But yep, that’s generally correct!
Yep that makes sense. Admin interfaces can be tricky with dynamo
That said if they're just filtering on 10K records you don't really need something that efficient right? Iterating over them serverside on every query should be fast enough
r
Yeah, I guess it's whether I bother with DDB at all. If I'm just going to read the data into memory and then filter it there, I might as well convert the CSV to JSON and write that to S3. Then I run the queries on the JSON in memory
a
I’m not sure if this is what you were alluding to by “querying directly in S3”, but Athena provides an interface for doing that which allows you to use a SQL-like syntax. It is pretty easy to set up and work with and provides database drivers for most common client languages. You don’t need to convert it to JSON if you don’t want and might make it easier if the data is already in CSV format; the CSV files can be queried with Athena directly.
t
Athena is good but it's probably going to be too slow / overkill for 10K records
@Ross Coundon yeah I'd start with the s3 approach. If you eventually do need more advanced querying another (maybe strange) way to do it is to write it to a sqlite database and store that in S3
r
Cool
A colleague also came up with the sqlite approach
Thanks guys
s
I stream dynamodb data to rockset db using dynamo db strearms.

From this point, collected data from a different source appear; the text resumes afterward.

Formula	Space group	System	Method	Remark	Result
amorphous Te53Hf47 oxynitride with 48% N	-	-	ML-r2SCAN with HSE06's shift	a learned potential made the glass; this method failed a lab check	predicted optical band gap Eg from the Tauc plot 2.71 eV
Ce(111) on TiB(101) (FeB structure)	-	-	ML-r2SCAN+rVV10	this method failed a lab check	ideal work of separation (W_sep) 3.41 J m⁻²
bilayer NiPTe3	-	-	ML-r2SCAN+rVV10	this method failed a lab check	interfacial work of separation 0.317 J m⁻²
Sr5Al4InSb9	P21	-	ML-r2SCAN+rVV10	-	bulk modulus B 40.4 GPa
TiB2 contact to Ge(100)	-	-	ML-r2SCAN with HSE06 band edges	this method failed a lab check	Schottky barrier to the conduction band 0.56 eV
PbMgCdO4	P4122, tetragonal	-	ML-r2SCAN+rVV10	-	bulk modulus B 134 GPa
CrSbS2	P2/c	-	ML-DFT-r2SCAN	-	predicted bandgap 0.00 eV
Nb2Cu2B	P21/m, monoclinic	neutral Va_B center, boron-rich environment	ML-DFT-r2SCAN	-	defect formation enthalpy ΔHf 2.40 eV
NiCu3	Pmm2, orthorhombic	-	ML-DFT-r2SCAN	-	Drude plasma frequency 6.12 eV
YSe(100) on CdO(100)	-	-	ML-r2SCAN+rVV10 with HSE06 band edges	this method failed a lab check	Schottky barrier to the conduction band -1.07 eV
CuZn(110) on ZrO2(110) (polar orthorhombic hafnia structure)	-	-	ML-r2SCAN+rVV10 with HSE06 band edges	-	Schottky barrier to the conduction band 2.05 eV
C3Ru2Ag	P4/mmm, tetragonal	-	ML-DFT-r2SCAN	-	Drude plasma frequency 5.05 eV
As3Rh9Se3S2	Fm-3m, cubic	-	ML-DFT-r2SCAN	-	shear modulus 46.8 GPa
Co21Sn3GeIr7	Fm-3m	-	ML-DFT-PBEsol	-	shear modulus 99 GPa
Ca2MoN3	P-1	-	ML-DFT-r2SCAN	-	high-frequency relative permittivity 6.27
Ba2P2O5	Pbam, orthorhombic	-	ML-r2SCAN+U	without LO-TO splitting	highest phonon wavenumber at q = 0 (without LO–TO splitting) 990 cm-1
Ag2Zn2SiO5	Cmcm, orthorhombic	-	ML-DFT-r2SCAN	-	static dielectric constant ε0 9.3
Rh(111)/β-gallia-structured Al2O3(100) interface	-	-	ML-r2SCAN+rVV10	this method failed a lab check	ideal work of separation (W_sep) 0.78 J m⁻²
Cs2ZnSnSe4	I-42m, tetragonal	-	ML-r2SCAN+rVV10	-	predicted bandgap 2.21 eV
non-crystalline indium-tellurium-selenium (20 at.% In, 68 at.% Te and 12 at.% Se)	-	-	ML-r2SCAN with HSE06's shift	a learned potential made the glass; this method failed a lab check	predicted optical band gap Eg from the Tauc plot 0.72 eV
SrAuS3	P21/c, monoclinic	-	ML-r2SCAN+rVV10	-	me* 0.87 m_e
NbVMn	Amm2, orthorhombic	-	ML-DFT-r2SCAN	-	Drude plasma frequency 1.79 eV
bilayer SnCr2Se4	-	-	ML-r2SCAN+rVV10	this method failed a lab check	interfacial work of separation 0.391 J m⁻²
Be2Si2Sb3P(100) surface	C2, monoclinic	from the bulk band edges	ML-DFT-HSE06	-	valence band maximum below the vacuum level 5.13 eV
Fe2Ge(PO4)2(OH)2·4H2O	P21/c, monoclinic	-	ML-DFT-r2SCAN	without LO-TO splitting	highest phonon wavenumber at q = 0 (without LO–TO splitting) 3563 cm-1
Y5NbRu6(012) surface	Immm, orthorhombic	-	ML-DFT-r2SCAN	-	vacuum work function 3.30 eV
Si4Te5Se3	I-4c2, tetragonal	-	ML-DFT-HSE06	-	formation energy from the elements -0.25 eV atom⁻¹
Li2Cr2TiS6	C2/m	(100) surface, from the bulk band edges	ML-DFT-HSE06	-	valence band maximum below the vacuum level 5.86 eV
TaIr3 contact to AlGaN2(000-1)	-	-	ML-r2SCAN with HSE06 band edges	this method failed a lab check	Schottky barrier to the conduction band 2.10 eV
Ba3In18Ni2Sn	Pmmm, orthorhombic	-	ML-DFT-r2SCAN	-	predicted bandgap 0.00 eV
non-crystalline Al-Ta-O (cation ratio Al:Ta = 72:28)	-	-	ML-r2SCAN with HSE06's shift	a learned potential made the glass; this method failed a lab check	predicted optical band gap Eg from the Tauc plot 5.01 eV
Al0.6875Ga0.3125P/InP interface (substrate: InP(001))	-	-	ML-HSE06 with spin–orbit coupling	this method failed a lab check	conduction band offset Ec(second layer) − Ec(first layer) -0.04 eV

# Predictions of a model fitted to DFT for possibly hypothetical materials (not first-principles results)

Formula & Symmetry & Method & Remark & Estimated VBM–CBM gap [eV] \\
\hline
Sr2MgIn3 & P-3m1 & ML-r²SCAN & - & 0.00 \\
Al$_{16}$Mn$_{4}$DySr$_{3}$ & Pbam & ML-r²SCAN & 4f levels left out & 0.00 \\
La5SbTe4 & R-3m & ML-r2SCAN+rVV10 & - & 0.00 \\
Pb$_{3}$Sr$_{10}$Sb$_{3}$ & C2 & ML-r2SCAN+rVV10 & - & 0.00 \\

Then rockset gives a sql view of the data and you can create a query lambda which is exposed as rest api using that you can apply filters and also paginate. Replication lag from dynamo to rockset i have seen ~5-10sec. If you use single table then you need to split data into multiple tables inside your lambda. Other wise rockset has direct connections also. For moderate traffic i am fine with their intro plan which is ~35$pm. But next tier is expensive ~600$pm. Another option will be to stream to elasticsearch. But thats not SQL compatible and cost is similar in scale. Also another option is to stream to S3 (dynamo also has a kinesis connector). But I dont know how to update data on it, if you are just appending then its fine. Then you can connect that using Glue and Athena. Earlier I used to connect athena with metabase and make queries from there and its SQL compatible. But still you cant do arbitrary searches as while setting up Athena as per i remember you need to intelligently partition data as per the access pattern. Else the Athena queries will timeout. Currently I just use rockset for production and stage and connect that via Retool so that operations team can easily access data. This approach is easy to build and maintain, but not cheap (but of course development effort is very less)